The young man messages me the names of mossalsallat — Arabic telenovelas — that I should watch. And Spotify playlists with subversive, hipstery songs, much cooler than I could dream to be, here or there. 


He’s in his early 20s. I’m in my mid-30s. He tells me that as in my grandfather’s generation, the dudes still race their cars through the streets of [WEALTHY NEIGHBORHOOD OF OUR HOMETOWN]. Must be the wide streets, he says. 


Like my grandfather, he wants to be a doctor. Like my grandfather, he is slight and foppish. He was/ He is fond of dignity and will demand it from life, ya Rab. He loved/ he loves music and pretty women and found/ finds an enjoyment of life — joie de vivre — to be an act of religion, for to be ungrateful is a sin, in both of their faiths and in existentialism. 


I sent him, the younger man, my own Spotify playlist with Mon Laferte’s Pa’ dónde se fue. Hasta hoy me siento en soledad / Buscando en miles, buscando en gente / Buscando en hombres, en tantos hombres / Tu humanidad, tu paternidad.

At what point do I become a full-fledged person, for where we’re from? Am I a full-fledged person here? Or will I always be a child of our children, understanding only a faint tea of things. 


A young woman who taught me what it is to be an Arab American remarked, in a moment imprinted on the brain, that someone we encountered on our adventures “reeked of FOB.” I hope to reek of FOB. I should be so lucky to resemble my parents, since my life is spent looking for traces of their decaying carbon among the living. 


At moments, I imagine I’m still there. To call it nostalgia is willful blindness — These ideas on directionality are a political mandate. Just know, I’ve been once and left in haste. I had to leave, and I’ve felt I can’t go back to [THE TIME-BEFORE LAND]. 




My grandfather’s grandfather was from [AN ENCHANTED KINGDOM THAT COULD ALSO BECOME IMPOSSIBLE TO ME, THE MORE I FILL IN THE BLANKS]. 
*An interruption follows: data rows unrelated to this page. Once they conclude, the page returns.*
Simulation summary

## Sr2MnWO6 (Fm-3m)
r2SCAN meta-GGA results
largest spin moment on one atom: 3.700 μB
measured: Sr2MnWO6 (P21/c): ordered moment = 4.54 μB (for Mn, 2.4 K, neutron powder diffraction)

## HfN (P63/mmc)
DFT (PBE) results
density of states within about 0.4 eV of the Fermi level: 0.264 states/eV per atom

## LiSc (P4/nmm), 2 + 2 superlattice
r2SCAN meta-GGA results
volume: 23.2 Å³ per atom

## CsCl-type muriate of potash
HSE06 hybrid DFT results
theoretical band gap: 6.17 eV
measured: KCl (rocksalt, Fm-3m): band gap = 8.4 eV

## HfTiCN (P3m1), 1 + 1 superlattice
SCAN results
remark: doubtful: it includes the strain energy of another functional's geometry
energy of formation: -1.31 eV per atom

## InGaTe2, two-dimensional crystal
PBEsol+D3(BJ) results
remark: doubtful
electron affinity: 3.74 eV

## Hf3CN (R32)
DFT-LDA results
density of states within about 0.4 eV of the Fermi level: 0.557 states/eV per atom

## zirconium(IV) chloride (ZrCl4) (P2/c)
GLLB-SC results
mean electron mass: 2.84 electron masses

## Hg2Zn2TeSSe2 (P3m1), 3 + 3 superlattice
DFT (PBEsol) results
energy of formation: -0.35 eV per atom

## palladium dichloride (PdCl2) (R-3m)
vdW-DF-cx results
remark: doubtful
density of states within about 0.4 eV of the Fermi level: 1.463 states/eV per atom

## VNbN2 (P-6m2)
SCAN results
density of states within about 0.4 eV of the Fermi level: 0.144 states/eV per atom

## CoNiSi2Ge2 (P4mm), 1 + 1 superlattice
DFT (PBEsol) results
energy of formation: -0.38 eV per atom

Simulation summary

compound, symmetry, method, E_form [eV atom⁻¹]
TaNbMoP3, "P-6, no. 174", PET-OMAD-S (machine-learned potential), -0.96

One time, [IN THE KINGDOM, FAR REMOVED BY CIRCUMSTANCE AND THE WEST, TRY AS WE DID TO MOVE EASTWARD] — I was having a late-night snack with a group of troublemakers, my grandfather would’ve said, smiling, after a night on the town. We went to a chicken joint with large photos hanging overhead of [SAYIDNA] and a stock art rotisserie chicken. Tête-à-tête. 


We had driven up the coast, champagne-colored lights from old lighthouses, blasting music in our most indigenous and sacred language. From the darkness of the backseat, someone reached for my hand. In the shadows. 


Later, at the chicken joint, one musketeer in our boho posse looked at me over a large shared plate of chicken stuffed with rice and parsley, fries, and little [OUR REGIONAL] mezze, and asked, What’s wrong, ya 3ssal? Why the face? Like an oratory caress of the cheek. A kind of knowing-as-love. 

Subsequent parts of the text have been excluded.